Pasadena, Calif. -- Cameron Crowe entranced a room full of TV critics Tuesday with a story about and reflections on David Bowie, who died Jan. 10.
He was “the most generous and exciting interview subject that I was ever allowed a lot of time with,” said Crowe, after he was asked during a TCA winter press tour session for Showtime series Roadies if the music journalist-turned-filmmaker had any experience with Bowie.
Crowe, who serves as executive producer-writer-director of Roadies, said he had an extended period of access to Bowie while the musical artist was staying in Los Angeles. Crowe was 16 years old and had told friends of Bowie that he wanted to interview him. Seemingly straight out of a scene in Almost Famous (Crowe said after the panel the experience with Bowie indeed did in part inform the 2000 film), Crowe was surprised by a call in his bedroom in San Diego from Bowie himself, offering the interview.
Crowe “spent 6 months straight” with the Thin White Duke between Young Americans and Station to Station. “Thank goodness I kept notes on every aspect of it. There were no limits,” Crowe said, recalling that Bowie told him to ask him anything, watch him create, produce, be happy, be sad.
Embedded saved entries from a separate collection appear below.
Relaxed structures: Ga4As3Bi

In Ga4As3Bi, one Bi atom in 4 was replaced by Sn or Sb. All runs used one cell of 32 atoms, in which the atoms and the lattice relaxed.

Ga4As3Bi (P-43m), relaxed in MS0 (VASP):
{"group": "P-43m", "cell": {"a": 5.832}, "sites": [["As", "3c", 0, 0.5, 0.5], ["Bi", "1a", 0, 0, 0], ["Ga", "4e", 0.2596, 0.2596, 0.2596]]}

Sn substituting for Bi in Ga4As3Bi (P-43m), 1 in 4, relaxed in r2SCAN (our DFT code):
{"group": "I-43m", "cell": {"a": 11.653}, "sites": [["As", "24g", 0.0004, 0.2495, 0.2495], ["Bi", "6b", 0, 0, 0.5], ["Ga", "8c", 0.1265, 0.1265, 0.1265], ["Ga", "24g", 0.1312, 0.1312, 0.6313], ["Sn", "2a", 0, 0, 0]]}

Sn substituting for Bi in Ga4As3Bi (P-43m), 1 in 4, relaxed in PBEsol (our DFT code):
{"group": "I-43m", "cell": {"a": 11.634}, "sites": [["As", "24g", 0.0005, 0.2494, 0.2494], ["Bi", "6b", 0, 0, 0.5], ["Ga", "8c", 0.1267, 0.1267, 0.1267], ["Ga", "24g", 0.1313, 0.1313, 0.6315], ["Sn", "2a", 0, 0, 0]]}

Sn substituting for Bi in Ga4As3Bi (P-43m), 1 in 4, relaxed in r2SCAN+SOC (our DFT code):
{"group": "I-43m", "cell": {"a": 11.653}, "sites": [["As", "24g", 0.0005, 0.2495, 0.2495], ["Bi", "6b", 0, 0, 0.5], ["Ga", "8c", 0.1264, 0.1264, 0.1264], ["Ga", "24g", 0.1313, 0.1313, 0.6314], ["Sn", "2a", 0, 0, 0]]}

Sn substituting for Bi in Ga4As3Bi (P-43m), 1 in 4, relaxed in MS0 (VASP):
{"group": "I-43m", "cell": {"a": 11.645}, "sites": [["As", "24g", 0.0004, 0.2494, 0.2494], ["Bi", "6b", 0, 0, 0.5], ["Ga", "8c", 0.1254, 0.1254, 0.1254], ["Ga", "24g", 0.13, 0.13, 0.63], ["Sn", "2a", 0, 0, 0]]}

Sb substituting for Bi in Ga4As3Bi (P-43m), 1 in 4, relaxed in r2SCAN (our DFT code):
{"group": "I-43m", "cell": {"a": 11.65}, "sites": [["As", "24g", 0, 0.2493, 0.2493], ["Bi", "6b", 0, 0, 0.5], ["Ga", "8c", 0.1282, 0.1282, 0.1282], ["Ga", "24g", 0.1308, 0.3689, 0.3689], ["Sb", "2a", 0, 0, 0]]}

Sb substituting for Bi in Ga4As3Bi (P-43m), 1 in 4, relaxed in PBEsol (our DFT code):
{"group": "I-43m", "cell": {"a": 11.633}, "sites": [["As", "24g", 0, 0.2493, 0.2493], ["Bi", "6b", 0, 0, 0.5], ["Ga", "8c", 0.1283, 0.1283, 0.1283], ["Ga", "24g", 0.131, 0.3687, 0.3687], ["Sb", "2a", 0, 0, 0]]}

Sb substituting for Bi in Ga4As3Bi (P-43m), 1 in 4, relaxed in r2SCAN+SOC (our DFT code):
{"group": "I-43m", "cell": {"a": 11.655}, "sites": [["As", "24g", 0.0001, 0.2493, 0.2493], ["Bi", "6b", 0, 0, 0.5], ["Ga", "8c", 0.1283, 0.1283, 0.1283], ["Ga", "24g", 0.1309, 0.3688, 0.3688], ["Sb", "2a", 0, 0, 0]]}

Bowie gave Crowe permission to publish the interviews wherever he wanted, which was a boost for Crowe's career as a young journalist, as “everyone wanted it.”
Crowe told a gaggle of reporters and critics after the panel that he parsed the interview out, with stories in Playboy, Rolling Stone and Creem. (He also told the reporters in the scrum afterward, “I’ve got to tell you about his car—Bowie drove around in a beat up Volkswagen bus!” Crowe said he always hoped people would pull up next to the car driving down La Cienega in L.A. and see David Bowie with his loud red hair after recording sessions, but it was usually 5 a.m. And no one was on the road.)
Having reflected on Bowie’s impact in the days since his passing, Crowe said during the session the thing that stood out to him about Bowie was that he “was always obsessed with the music and art, never the business.” Bowie serves as a role model to artists “that may need to remember it’s not about branding” and doing the same thing that worked before, Crowe said adding that Bowie was in fact the “anti-branding artist.”
Bowie was relentlessly creative, Crowe said. He “always shook it up, always served the gods of creativity.”